» WHAT THIS EXERCISE ASKS
1: According to the text on landmark-based navigation, from what type of files are Points of Interest pulled?
2: List every abbreviation made up of capital letters (with or without a plural "s") that appears in the text on landmark-based navigation, giving each one once.

» DOCUMENT PASSAGE
===============
Abstract

Most GPS navigation systems today rely heavily on street names and place names for route guidance. While this works well in some situations, it can be confusing and less user-friendly, especially when navigating unfamiliar areas or for people with language barriers.

This project aims to change the game by introducing landmark-based navigation into Valhalla, the OpenStreetMap (OSM) routing engine. Instead of hearing complex instructions like “Turn left onto Obmannamtsgasse,” users will get simple and intuitive directions like “Turn right at the Tesco supermarket.” This landmark-based approach makes navigation more accessible and user-friendly, reducing stress and improving the overall experience.

The high level implementation overview of this project is available here

Landmark Based Navigation Project - Github

Now let’s dive into the details!

Implementation Details

In simple terms, this project enhances Valhalla’s routing capabilities by bringing in landmarks as navigation support. We pull Points of Interest (POIs) from PBF files and store them as landmarks in a special intermediate storage. Then, we associate them to the map’s edges and store them into graph tiles. When clients call Valhalla services, these landmarks become part of the route directions and make navigation easier.
===============
» EXTRACTED ENTRIES
Relaxed surfaces of Ti5Si3N (P63/mcm)

Miller indices refer to the conventional cell with roughly a = 7.4 Å, c = 5.1 Å. A slab's termination, or an adsorbate's site, needn't be the most stable one. Unless it was free, the lattice is the bulk crystal's, which may come from another functional.

A (11-22) slab with H added as an adsorbate (HN10Si30Ti50), relaxed in r2SCAN with the first 48 atoms held:
91
Lattice="9.0179 0 0 0 12.8191 0 0 0 24.5058" pbc="T T F"
Si 6.297 0 6.252
Ti 1.641 1.469 6.529
Ti 1.641 11.35 6.529
N 2.951 0 6.645
Ti 7.367 2.208 6.639
Si 5.445 3.798 6.631
Si 5.445 9.021 6.631
Ti 7.367 10.611 6.639
Ti 2.94 4.239 6.655
Ti 2.94 8.58 6.655
Si 0.471 3.784 6.944
Ti 5.501 6.41 6.895
N 7.388 6.41 6.89
Si 0.471 9.035 6.944
Ti 0.359 6.41 7.002
Si 8.638 0 7.232
Ti 4.391 1.436 7.407
Ti 4.391 11.383 7.407
Si 3 6.41 7.951
Ti 7.495 4.89 8.323
Ti 7.495 7.929 8.323
Si 2.441 2.626 8.68
Si 2.441 10.193 8.68
Ti 8.894 2.092 8.842
Ti 8.894 10.727 8.842
Ti 2.276 0 8.89
N 4.384 0 8.891
Ti 4.341 4.352 8.909
N 8.932 6.41 8.901
Ti 4.341 8.467 8.909
Ti 6.571 0 9.013
Si 6.342 2.626 8.999
Si 6.342 10.193 8.999
Ti 1.371 4.935 9.494
Ti 1.371 7.884 9.494
Si 5.749 6.41 9.628
Si 0.079 0 10.34
Ti 4.46 1.473 10.436
Ti 4.46 11.347 10.436
Si 8.418 3.78 10.771
Si 8.418 9.04 10.771
Ti 8.259 6.41 10.894
N 5.887 0 11.003
Ti 1.378 2.133 11.003
Ti 5.887 4.228 11.003
N 1.378 6.41 11.003
Ti 5.887 8.591 11.003
Ti 1.378 10.686 11.003
Ti 3.516 6.41 11.108
Si 3.356 3.78 11.233
Si 3.356 9.042 11.236
Ti 7.317 1.475 11.591
Ti 7.313 11.346 11.565
Si 2.675 0 11.661
Si 6.024 6.41 12.372
Ti 1.386 4.94 12.506
Ti 1.382 7.883 12.513
Ti 5.207 0.001 12.994
Si 5.436 2.631 13.029
Si 5.435 10.193 13.006
Ti 0.475 -0.001 13.113
N 7.386 0.015 13.12
Ti 7.432 4.355 13.098
N 2.84 6.415 13.102
Ti 7.435 8.463 13.095
Ti 2.882 2.084 13.163
Ti 2.881 10.736 13.166
Si 0.317 2.628 13.294
Si 0.318 10.189 13.327
Ti 4.27 4.895 13.673
Ti 4.278 7.932 13.678
Si 8.775 6.402 14.066
Ti 7.378 11.394 14.593
Ti 7.392 1.457 14.654
Si 3.144 12.817 14.797
Si 2.274 3.789 15.043
Ti 2.394 6.407 15.002
N 4.38 6.418 15.109
Ti 6.271 6.412 15.101
Si 2.29 9.037 15.064
Si 6.256 3.819 15.315
Ti 8.84 8.573 15.347
N 8.833 12.779 15.324
Ti 4.378 2.21 15.382
Ti 8.81 4.183 15.376
Si 6.339 9.021 15.374
Ti 4.419 10.601 15.368
Ti 1.084 1.49 15.482
Ti 1.127 11.35 15.478
Si 5.47 0.002 15.767
H 8.557 2.426 16.086

A (11-22) slab with H added as an adsorbate (HN10Si30Ti50), relaxed in r2SCAN with the first 48 atoms held:
91
Lattice="9.0179 0 0 0 12.8191 0 0 0 24.5058" pbc="T T F"
Si 6.297 0 6.252
Ti 1.641 1.469 6.529
Ti 1.641 11.35 6.529
N 2.951 0 6.645
Ti 7.367 2.208 6.639
Si 5.445 3.798 6.631
Si 5.445 9.021 6.631
Ti 7.367 10.611 6.639
Ti 2.94 4.239 6.655
Ti 2.94 8.58 6.655
Si 0.471 3.784 6.944
Ti 5.501 6.41 6.895
N 7.388 6.41 6.89
Si 0.471 9.035 6.944
Ti 0.359 6.41 7.002
Si 8.638 0 7.232
Ti 4.391 1.436 7.407
Ti 4.391 11.383 7.407
Si 3 6.41 7.951
Ti 7.495 4.89 8.323
Ti 7.495 7.929 8.323
Si 2.441 2.626 8.68
Si 2.441 10.193 8.68
Ti 8.894 2.092 8.842
Ti 8.894 10.727 8.842
Ti 2.276 0 8.89
N 4.384 0 8.891
Ti 4.341 4.352 8.909
N 8.932 6.41 8.901
Ti 4.341 8.467 8.909
Ti 6.571 0 9.013
Si 6.342 2.626 8.999
Si 6.342 10.193 8.999
Ti 1.371 4.935 9.494
Ti 1.371 7.884 9.494
Si 5.749 6.41 9.628
Si 0.079 0 10.34
Ti 4.46 1.473 10.436
Ti 4.46 11.347 10.436
Si 8.418 3.78 10.771
Si 8.418 9.04 10.771
Ti 8.259 6.41 10.894
N 5.887 0 11.003
Ti 1.378 2.133 11.003
Ti 5.887 4.228 11.003
N 1.378 6.41 11.003
Ti 5.887 8.591 11.003
Ti 1.378 10.686 11.003
Ti 3.514 6.412 11.105
Si 3.345 3.791 11.208
Si 3.349 9.032 11.212
Ti 7.32 1.474 11.582
Ti 7.322 11.347 11.573
Si 2.695 -0.001 11.682
Si 6.03 6.408 12.381
Ti 1.382 4.942 12.499
Ti 1.387 7.886 12.509
Ti 5.218 0.001 12.977
Si 5.456 10.191 13.028
Ti 0.498 0.001 13.119
N 7.41 0.003 13.117
Ti 2.911 2.12 13.146
Si 5.46 2.631 13.087
Ti 7.43 4.341 13.103
N 2.843 6.423 13.094
Ti 7.438 8.47 13.095
Ti 2.896 10.689 13.139
Si 0.325 10.194 13.328
Si 0.356 2.637 13.368
Ti 4.266 4.901 13.671
Ti 4.279 7.929 13.677
Si 8.762 6.411 14.041
Ti 7.423 1.421 14.631
Ti 7.405 11.401 14.613
Si 3.128 12.792 14.641
Si 2.225 3.832 14.939
Ti 2.384 6.414 14.993
N 4.375 6.406 15.112
Ti 6.261 6.398 15.105
Si 2.282 9.032 15.054
Ti 8.828 8.577 15.349
N 8.889 0.034 15.361
Si 6.266 3.749 15.352
Ti 8.798 4.251 15.352
Si 6.317 9.03 15.359
Ti 4.398 10.633 15.371
Ti 1.264 1.489 15.55
Ti 4.248 2.172 15.493
Ti 1.14 11.357 15.466
Si 5.496 0.009 15.728
H 2.759 1.85 16.673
===============
» ACTIVITY ANSWERS
1: PBF files

2: GPS, OSM, POIs, PBF